Much of the trouble is beyond Israel’s control, the authors agree. America’s global standing is diminished by domestic political and economic paralysis, inconclusive wars in Iraq and Afghanistan and an indecisive response to the Arab uprising, along with its “proven inability … to revive Israeli-Palestinian dialogue.” The Arab Spring arises from social pressures within Arab countries, beyond Israel’s borders; how it will affect Israel’s regional relationships is impossible to predict. Delegitimization seems to elude Israel’s best efforts to combat it; public opinion is turning almost inexorably against Israel in many places, and where public opinion goes, institutions inevitably follow.
Sounds grim. But this is a strategic review, not a dirge. The purpose is to survey the landscape and
recommend courses of action. The authors offer various small fixes, but one big one is raised repeatedly: an Israeli initiative to revive the “political process,” as Israelis call Israeli-Palestinian peace negotiations.
“Israel cannot stop the deterioration in its relations with the Palestinians or with Middle East states, or the erosion in its international standing, in particular with the United States, unless it formulates an initiative that attempts a substantive breakthrough in the political process,” write the volume’s editors, Shlomo Brom and Anat Kurz.
Putting forward an initiative “will not necessarily solve the Israeli-Palestinian and Arab-Israeli conflicts, and will certainly not neutralize the Iranian nuclear challenge.” But it can reverse Israel’s pariah image. That, they write, would allow states like Turkey and post-Mubarak Egypt to maintain civil relations, put the Palestinian issue behind them and focus on bigger problems: economic development and the Iranian threat.

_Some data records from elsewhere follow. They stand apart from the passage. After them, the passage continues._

Computed values

trigonal KAg₃ZnC₆N₆ (P312); evGW0@r2SCAN; calculated smallest direct gap: 5.124 eV
ilmenite CdSnO₃, under uniaxial strain of +2% in the [112̄0] direction; r²SCAN; volume: 13 Å³ per atom
cubic FeTi₂S₄ (Fd3̄m); optB86b-vdW (remark: not the ground state); net moment: 0.3 μB per atom
monoclinic Pb₂BiTaO₆ (C2/m), biaxially strained by -2% in the (100) plane; rev-vdW-DF2; hole mass (harmonic mean over directions): 0.516 m_e; energy relative to the unstrained cell: 9.221 meV/atom; mean in-plane stress, positive in tension: -5.063 GPa
tetragonal CdTiN₂ (I4₁/amd), at the lattice parameters of CdHfN₂; PBEsol (remark: doubtful: the gap is so narrow that the bands may be crossed or inverted); calculated band gap: 0.1 eV
rhombohedral CaRuPb₂O₆ (R3̄), R3̄ ordering, 57% unlike pairs; r2SCAN+rVV10; density of states within about 0.4 eV of the Fermi level: 0.218 states/eV per atom; spin polarisation near the Fermi level: 77.66 %; largest spin moment on one atom: 1.340 μB
cubic Ni₅O₈ (F4̄3m); r2SCAN+rVV10 (remark: doubtful); net moment: 0.0 μB per atom
Co3PdNi4 (Pmm2); r²SCAN; volume: 11 Å³ per atom
triclinic YTiAu₆ (P1), P1 ordering, 50% unlike pairs; r²SCAN; density of states within about 0.4 eV of the Fermi level: 0.497 states/eV per atom; energy relative to the Pmm2 order: 4.805 meV/atom
monoclinic PtNb₂S₆ (C2/m); rev-vdW-DF2 (remark: doubtful: differences from other cells or methods may come from unequal k-meshes, smearings or other settings); density of states within about 0.2 eV of the Fermi level: 0.479 states/eV per atom
orthorhombic Si₅Ge₂Sn₃ (Imm2); HSE06; calculated smallest direct gap: 0.506 eV
tetragonal Zr₂Co₂Ag (P4/mbm); r²SCAN; elastic constant C33: 214.3 GPa; elastic constant C44: 62.10 GPa; Poisson's ratio (Hill average): 0.324; longitudinal speed of sound in a polycrystal: 5.166 km/s; transverse speed of sound in a polycrystal: 2.635 km/s; elastic Debye temperature: 347.6 K
cubic Xe (Fm3̄m), at a pressure of 4 GPa; PBEsol+D3; mean electron mass: 0.43 electron masses
trigonal PbGeTeO₆ (P312); HSE06; calculated smallest direct gap: 3.980 eV; hole mass (harmonic mean over directions): 0.606 m_e
hexagonal LaPdAs (P6̄m2); AM05; density of states within about 0.2 eV of the Fermi level: 0.291 states/eV per atom; mean Fermi velocity: 3.385 10⁵ m/s
orthorhombic InGaTe₂ (I222); r²SCAN; calculated smallest direct gap: 0.302 eV
monoclinic TiRh₂Al₅ (Cm), under uniaxial strain of +0.8% in the [001] direction; LDA; density of states within about 0.2 eV of the Fermi level: 0.539 states/eV per atom
In3Ga4P4As3 (R3m); SevenNet-l3i5 (machine-learned potential); lowest optical phonon at the zone centre (negative if imaginary): 32.10 cm⁻¹
cubic TiAl₇ (Fm3̄m); SevenNet-l3i5 (machine-learned potential); energy of formation: -0.2 eV per atom
half-Heusler TiPtGe (F-43m), +1.2% biaxial strain in the (110) plane; PBEsol; volume: 17 Å³ per atom
hexagonal CrP₂ (P6̄m2); vdW-DF; volume: 15 Å³ per atom
C5FeO5 (C2/c), at 4 GPa; LDA; mean electron mass: 4.02 electron masses
TiMoTaC3 (C2); r²SCAN; density of states within about 0.4 eV of the Fermi level: 0.378 states/eV per atom
monoclinic BiGa₂AlN₄ (C2); revPBE0; calculated band gap: 1.8 eV
tetragonal Mg₄HfAg₅ (P4/mmm); r2SCAN+SOC; density of states within about 0.2 eV of the Fermi level: 0.457 states/eV per atom
Sn2SeTe, sheet, -1% biaxial strain in its plane; r²SCAN; ionization potential: 4.3 eV
monoclinic CaInI₃ (P2₁/m); LDA; calculated smallest direct gap: 2.731 eV
orthorhombic Nb₂WVO₈ (Cmmm); HSE06 (remark: not the ground state); net moment: 0.1 μB per atom
Zn2GeO4 (R-3), -3% uniaxial strain along [0001]; r²SCAN; volume: 13 Å³ per atom [experimental value: unstrained Zn2GeO4 (R-3): volume = 13.41 Å³/atom (diffraction)]
orthorhombic Sr2Ge (Pnma), on the lattice of Sr2Si; r²SCAN; mean electron mass: 0.25 electron masses
monoclinic RuCo₂NiGe₄ (Pm); MACE-MPA-0 (machine-learned potential); volume: 14 Å³ per atom
WVS4 (Cm), on the lattice of WMoS4; LDA; density of states within about 0.2 eV of the Fermi level: 0.487 states/eV per atom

Result: easing Israel’s gravest security concerns.
The problem is, “Israel is not able to offer the Palestinian Authority the minimum concessions that would help it soften its preconditions for renewing the negotiations, namely, Israeli willingness, in principle, to accept a territorial settlement on the basis of the 1967 lines, with territorial swaps. The PA, for its part, is not capable of accepting the demand by the government of Israel to recognize Israel as the state of the Jewish people, a step that would help Israel approach negotiations on the basis of the 1967 lines. The result is a deadlock from which neither side benefits.”
Why can’t they? Because “a concrete Israeli compromise in the Palestinian context will generate public disquiet within Israel proper, with direct electoral implications.” Voters would balk at granting a victory to the other side, regardless of the security benefits. Which takes us back to where we started.